- _Try it_
Please give again, word for word, the line that contains "PET-OMat-S+D3(BJ) (machine-learned potential)" and every line after it to the end of the data, with no other lines.

Stored items
════════════════

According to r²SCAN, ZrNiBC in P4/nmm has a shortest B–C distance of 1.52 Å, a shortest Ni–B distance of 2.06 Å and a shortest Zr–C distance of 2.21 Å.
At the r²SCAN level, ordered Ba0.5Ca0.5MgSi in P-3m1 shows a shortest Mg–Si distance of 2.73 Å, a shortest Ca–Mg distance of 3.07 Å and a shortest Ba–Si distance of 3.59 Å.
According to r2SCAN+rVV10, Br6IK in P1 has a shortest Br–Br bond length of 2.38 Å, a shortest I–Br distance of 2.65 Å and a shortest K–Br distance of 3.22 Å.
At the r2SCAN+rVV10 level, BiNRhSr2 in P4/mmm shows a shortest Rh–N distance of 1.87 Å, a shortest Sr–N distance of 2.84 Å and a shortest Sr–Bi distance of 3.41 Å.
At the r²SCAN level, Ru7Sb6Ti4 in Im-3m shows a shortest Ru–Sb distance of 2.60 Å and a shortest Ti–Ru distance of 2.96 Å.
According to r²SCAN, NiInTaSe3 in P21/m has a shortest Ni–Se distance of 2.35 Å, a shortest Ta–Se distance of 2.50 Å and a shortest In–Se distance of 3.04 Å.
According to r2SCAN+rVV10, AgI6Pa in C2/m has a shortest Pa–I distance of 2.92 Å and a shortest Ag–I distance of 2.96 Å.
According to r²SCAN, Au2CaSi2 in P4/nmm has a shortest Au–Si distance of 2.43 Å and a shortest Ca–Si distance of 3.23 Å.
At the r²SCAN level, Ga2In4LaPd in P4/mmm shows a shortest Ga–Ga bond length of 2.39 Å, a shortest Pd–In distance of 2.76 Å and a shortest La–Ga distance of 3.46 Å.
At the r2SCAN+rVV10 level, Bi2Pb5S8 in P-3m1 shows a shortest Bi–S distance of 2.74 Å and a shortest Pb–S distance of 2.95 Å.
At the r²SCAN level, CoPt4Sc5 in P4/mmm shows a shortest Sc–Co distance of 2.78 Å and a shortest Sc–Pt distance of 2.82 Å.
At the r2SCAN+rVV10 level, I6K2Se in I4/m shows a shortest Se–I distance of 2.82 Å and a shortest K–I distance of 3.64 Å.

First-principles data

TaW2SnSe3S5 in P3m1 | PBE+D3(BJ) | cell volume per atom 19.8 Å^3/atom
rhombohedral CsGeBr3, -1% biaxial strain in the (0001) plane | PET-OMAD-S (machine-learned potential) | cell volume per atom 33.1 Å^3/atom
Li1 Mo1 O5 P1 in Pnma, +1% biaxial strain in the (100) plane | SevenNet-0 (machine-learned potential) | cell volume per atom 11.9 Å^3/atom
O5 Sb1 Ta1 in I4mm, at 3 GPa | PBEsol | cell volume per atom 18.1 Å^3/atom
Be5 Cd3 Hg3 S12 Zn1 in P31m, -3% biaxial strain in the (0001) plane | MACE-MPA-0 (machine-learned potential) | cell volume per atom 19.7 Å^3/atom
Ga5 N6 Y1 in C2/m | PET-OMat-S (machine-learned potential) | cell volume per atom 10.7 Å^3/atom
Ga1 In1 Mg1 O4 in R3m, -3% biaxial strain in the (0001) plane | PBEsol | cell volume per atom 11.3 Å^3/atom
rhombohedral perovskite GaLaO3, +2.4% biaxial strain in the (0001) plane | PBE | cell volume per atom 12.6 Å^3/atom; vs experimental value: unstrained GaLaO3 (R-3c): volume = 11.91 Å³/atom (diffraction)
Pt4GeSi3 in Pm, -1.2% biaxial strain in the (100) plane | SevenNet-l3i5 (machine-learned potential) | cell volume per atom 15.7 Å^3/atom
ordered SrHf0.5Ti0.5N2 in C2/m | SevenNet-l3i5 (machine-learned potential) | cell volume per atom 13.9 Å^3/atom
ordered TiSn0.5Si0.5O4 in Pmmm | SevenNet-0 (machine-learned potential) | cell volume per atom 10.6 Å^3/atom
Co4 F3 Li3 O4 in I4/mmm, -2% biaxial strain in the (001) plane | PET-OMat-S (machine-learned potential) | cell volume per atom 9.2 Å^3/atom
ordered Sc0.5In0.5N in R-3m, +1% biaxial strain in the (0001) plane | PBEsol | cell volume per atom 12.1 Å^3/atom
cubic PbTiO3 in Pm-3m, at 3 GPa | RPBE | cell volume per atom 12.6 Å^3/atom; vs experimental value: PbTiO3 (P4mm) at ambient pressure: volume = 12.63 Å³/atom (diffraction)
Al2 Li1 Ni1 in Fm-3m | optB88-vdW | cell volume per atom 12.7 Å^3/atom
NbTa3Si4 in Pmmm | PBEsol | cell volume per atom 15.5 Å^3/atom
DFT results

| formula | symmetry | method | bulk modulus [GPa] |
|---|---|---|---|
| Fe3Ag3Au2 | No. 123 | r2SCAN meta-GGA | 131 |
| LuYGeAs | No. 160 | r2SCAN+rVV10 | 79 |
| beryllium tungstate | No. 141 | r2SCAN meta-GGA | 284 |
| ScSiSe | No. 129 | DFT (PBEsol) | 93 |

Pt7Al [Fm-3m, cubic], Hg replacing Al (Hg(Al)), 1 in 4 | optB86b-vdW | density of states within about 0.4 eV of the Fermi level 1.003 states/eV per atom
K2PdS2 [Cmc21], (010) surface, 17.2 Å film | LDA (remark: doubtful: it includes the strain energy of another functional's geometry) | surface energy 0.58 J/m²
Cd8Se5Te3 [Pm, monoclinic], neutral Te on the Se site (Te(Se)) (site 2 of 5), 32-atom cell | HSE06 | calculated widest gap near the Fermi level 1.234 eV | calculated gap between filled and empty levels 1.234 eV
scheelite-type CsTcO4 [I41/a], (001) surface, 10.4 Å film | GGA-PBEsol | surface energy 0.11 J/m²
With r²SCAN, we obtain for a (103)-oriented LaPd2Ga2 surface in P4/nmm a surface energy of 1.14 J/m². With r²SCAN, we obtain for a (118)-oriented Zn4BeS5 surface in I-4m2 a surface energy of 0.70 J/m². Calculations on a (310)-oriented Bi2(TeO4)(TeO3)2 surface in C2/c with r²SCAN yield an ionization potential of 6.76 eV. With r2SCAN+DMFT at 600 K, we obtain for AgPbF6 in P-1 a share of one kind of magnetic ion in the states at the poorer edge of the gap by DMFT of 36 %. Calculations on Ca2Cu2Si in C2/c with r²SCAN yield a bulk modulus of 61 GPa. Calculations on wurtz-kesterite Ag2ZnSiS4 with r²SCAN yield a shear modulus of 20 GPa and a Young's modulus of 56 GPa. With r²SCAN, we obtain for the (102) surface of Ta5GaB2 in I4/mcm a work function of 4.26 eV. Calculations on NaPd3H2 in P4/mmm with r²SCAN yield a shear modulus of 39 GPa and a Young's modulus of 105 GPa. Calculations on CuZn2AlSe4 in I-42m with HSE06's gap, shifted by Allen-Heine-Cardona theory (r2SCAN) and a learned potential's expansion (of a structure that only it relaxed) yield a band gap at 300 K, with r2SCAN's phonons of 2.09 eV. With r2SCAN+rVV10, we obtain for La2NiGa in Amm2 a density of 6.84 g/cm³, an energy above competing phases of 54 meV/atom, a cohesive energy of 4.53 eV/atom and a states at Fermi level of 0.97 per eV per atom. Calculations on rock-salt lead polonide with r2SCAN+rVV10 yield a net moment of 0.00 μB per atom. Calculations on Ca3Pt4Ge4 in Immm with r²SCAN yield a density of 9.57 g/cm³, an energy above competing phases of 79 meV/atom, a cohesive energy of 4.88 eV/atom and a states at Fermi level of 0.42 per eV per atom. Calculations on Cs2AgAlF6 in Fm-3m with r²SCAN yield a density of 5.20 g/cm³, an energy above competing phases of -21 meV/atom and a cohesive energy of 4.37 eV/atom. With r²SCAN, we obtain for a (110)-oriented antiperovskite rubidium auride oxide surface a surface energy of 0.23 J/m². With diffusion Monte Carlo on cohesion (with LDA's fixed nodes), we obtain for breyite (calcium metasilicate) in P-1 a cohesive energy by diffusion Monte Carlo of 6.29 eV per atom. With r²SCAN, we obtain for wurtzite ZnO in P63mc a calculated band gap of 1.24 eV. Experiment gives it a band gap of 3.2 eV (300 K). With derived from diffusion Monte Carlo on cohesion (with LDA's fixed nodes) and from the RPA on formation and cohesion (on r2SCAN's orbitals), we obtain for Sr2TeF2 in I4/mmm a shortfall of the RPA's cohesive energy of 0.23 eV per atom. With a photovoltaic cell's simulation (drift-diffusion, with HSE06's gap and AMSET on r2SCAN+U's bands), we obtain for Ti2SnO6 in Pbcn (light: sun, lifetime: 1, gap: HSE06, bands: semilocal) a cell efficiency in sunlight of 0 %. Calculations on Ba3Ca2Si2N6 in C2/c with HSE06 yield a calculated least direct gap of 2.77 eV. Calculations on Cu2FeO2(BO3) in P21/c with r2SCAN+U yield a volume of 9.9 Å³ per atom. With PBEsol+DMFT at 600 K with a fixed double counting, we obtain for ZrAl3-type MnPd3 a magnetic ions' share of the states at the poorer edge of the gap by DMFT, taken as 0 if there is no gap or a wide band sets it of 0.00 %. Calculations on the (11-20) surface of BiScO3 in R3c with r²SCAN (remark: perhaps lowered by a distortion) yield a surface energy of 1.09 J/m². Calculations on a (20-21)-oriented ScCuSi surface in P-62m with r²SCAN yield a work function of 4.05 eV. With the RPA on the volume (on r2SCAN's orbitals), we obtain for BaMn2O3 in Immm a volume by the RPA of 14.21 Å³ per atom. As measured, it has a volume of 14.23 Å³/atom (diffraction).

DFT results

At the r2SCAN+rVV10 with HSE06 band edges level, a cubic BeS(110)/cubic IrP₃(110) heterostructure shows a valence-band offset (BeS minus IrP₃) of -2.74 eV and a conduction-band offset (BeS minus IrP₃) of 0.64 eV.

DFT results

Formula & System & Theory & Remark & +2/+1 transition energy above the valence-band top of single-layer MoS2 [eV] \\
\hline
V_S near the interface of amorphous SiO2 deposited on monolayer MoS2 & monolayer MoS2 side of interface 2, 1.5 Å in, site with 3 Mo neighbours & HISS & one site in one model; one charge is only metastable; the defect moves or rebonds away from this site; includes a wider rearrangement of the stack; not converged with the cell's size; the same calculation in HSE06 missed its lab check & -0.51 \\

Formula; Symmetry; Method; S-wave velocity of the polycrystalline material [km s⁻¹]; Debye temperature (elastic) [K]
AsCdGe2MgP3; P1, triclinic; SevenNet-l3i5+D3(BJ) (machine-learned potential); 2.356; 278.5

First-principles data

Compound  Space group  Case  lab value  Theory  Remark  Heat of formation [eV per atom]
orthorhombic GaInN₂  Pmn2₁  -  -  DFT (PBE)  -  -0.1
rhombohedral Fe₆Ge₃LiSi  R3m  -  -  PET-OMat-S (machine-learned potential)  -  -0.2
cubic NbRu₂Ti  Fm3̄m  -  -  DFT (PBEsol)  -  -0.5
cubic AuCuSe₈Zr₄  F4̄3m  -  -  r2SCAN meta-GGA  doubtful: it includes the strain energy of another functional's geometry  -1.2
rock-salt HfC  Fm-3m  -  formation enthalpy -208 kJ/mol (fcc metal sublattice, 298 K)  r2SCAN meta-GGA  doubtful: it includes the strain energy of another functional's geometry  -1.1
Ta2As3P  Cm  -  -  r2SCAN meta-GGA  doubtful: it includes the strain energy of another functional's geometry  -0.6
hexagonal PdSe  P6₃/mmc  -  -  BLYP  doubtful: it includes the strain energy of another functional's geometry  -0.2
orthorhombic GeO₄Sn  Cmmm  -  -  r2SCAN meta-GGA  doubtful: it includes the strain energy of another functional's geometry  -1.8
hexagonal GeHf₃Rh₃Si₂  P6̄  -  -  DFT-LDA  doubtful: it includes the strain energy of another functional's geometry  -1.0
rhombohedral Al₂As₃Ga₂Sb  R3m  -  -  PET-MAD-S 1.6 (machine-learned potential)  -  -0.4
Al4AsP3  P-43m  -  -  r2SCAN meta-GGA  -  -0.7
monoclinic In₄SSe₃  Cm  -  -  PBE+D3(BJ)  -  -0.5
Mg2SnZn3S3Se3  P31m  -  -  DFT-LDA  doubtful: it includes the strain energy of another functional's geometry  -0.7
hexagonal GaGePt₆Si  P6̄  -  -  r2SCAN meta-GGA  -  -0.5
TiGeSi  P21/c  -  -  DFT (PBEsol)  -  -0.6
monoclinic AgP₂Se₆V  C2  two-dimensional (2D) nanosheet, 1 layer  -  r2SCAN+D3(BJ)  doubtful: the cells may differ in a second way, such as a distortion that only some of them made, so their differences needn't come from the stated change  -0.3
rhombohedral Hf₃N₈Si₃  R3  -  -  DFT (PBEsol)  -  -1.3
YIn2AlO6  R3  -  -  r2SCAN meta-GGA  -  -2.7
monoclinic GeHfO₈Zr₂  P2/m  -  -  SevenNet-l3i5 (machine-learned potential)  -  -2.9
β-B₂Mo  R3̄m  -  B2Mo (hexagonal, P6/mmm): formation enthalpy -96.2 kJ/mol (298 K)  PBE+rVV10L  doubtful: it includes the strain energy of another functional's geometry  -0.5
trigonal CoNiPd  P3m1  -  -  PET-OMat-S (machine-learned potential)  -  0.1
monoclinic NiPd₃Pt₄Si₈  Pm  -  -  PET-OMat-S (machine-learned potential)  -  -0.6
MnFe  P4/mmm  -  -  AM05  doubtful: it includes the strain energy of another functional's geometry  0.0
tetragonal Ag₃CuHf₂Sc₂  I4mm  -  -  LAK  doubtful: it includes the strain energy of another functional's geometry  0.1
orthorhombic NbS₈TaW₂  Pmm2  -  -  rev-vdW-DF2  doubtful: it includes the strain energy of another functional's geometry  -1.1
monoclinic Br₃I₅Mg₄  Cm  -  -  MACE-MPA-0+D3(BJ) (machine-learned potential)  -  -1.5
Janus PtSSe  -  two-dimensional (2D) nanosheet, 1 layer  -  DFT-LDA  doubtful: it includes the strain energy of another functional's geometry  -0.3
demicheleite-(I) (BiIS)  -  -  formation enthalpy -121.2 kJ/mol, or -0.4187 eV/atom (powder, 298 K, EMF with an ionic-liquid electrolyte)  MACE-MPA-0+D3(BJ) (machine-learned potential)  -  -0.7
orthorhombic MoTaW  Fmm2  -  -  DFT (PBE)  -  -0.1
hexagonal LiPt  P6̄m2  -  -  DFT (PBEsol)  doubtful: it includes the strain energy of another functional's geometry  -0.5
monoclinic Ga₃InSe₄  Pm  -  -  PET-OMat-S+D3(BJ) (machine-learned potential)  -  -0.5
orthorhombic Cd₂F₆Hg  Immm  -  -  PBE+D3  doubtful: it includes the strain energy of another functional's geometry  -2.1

════════════════

- _Answer to this problem_
monoclinic Ga₃InSe₄  Pm  -  -  PET-OMat-S+D3(BJ) (machine-learned potential)  -  -0.5
orthorhombic Cd₂F₆Hg  Immm  -  -  PBE+D3  doubtful: it includes the strain energy of another functional's geometry  -2.1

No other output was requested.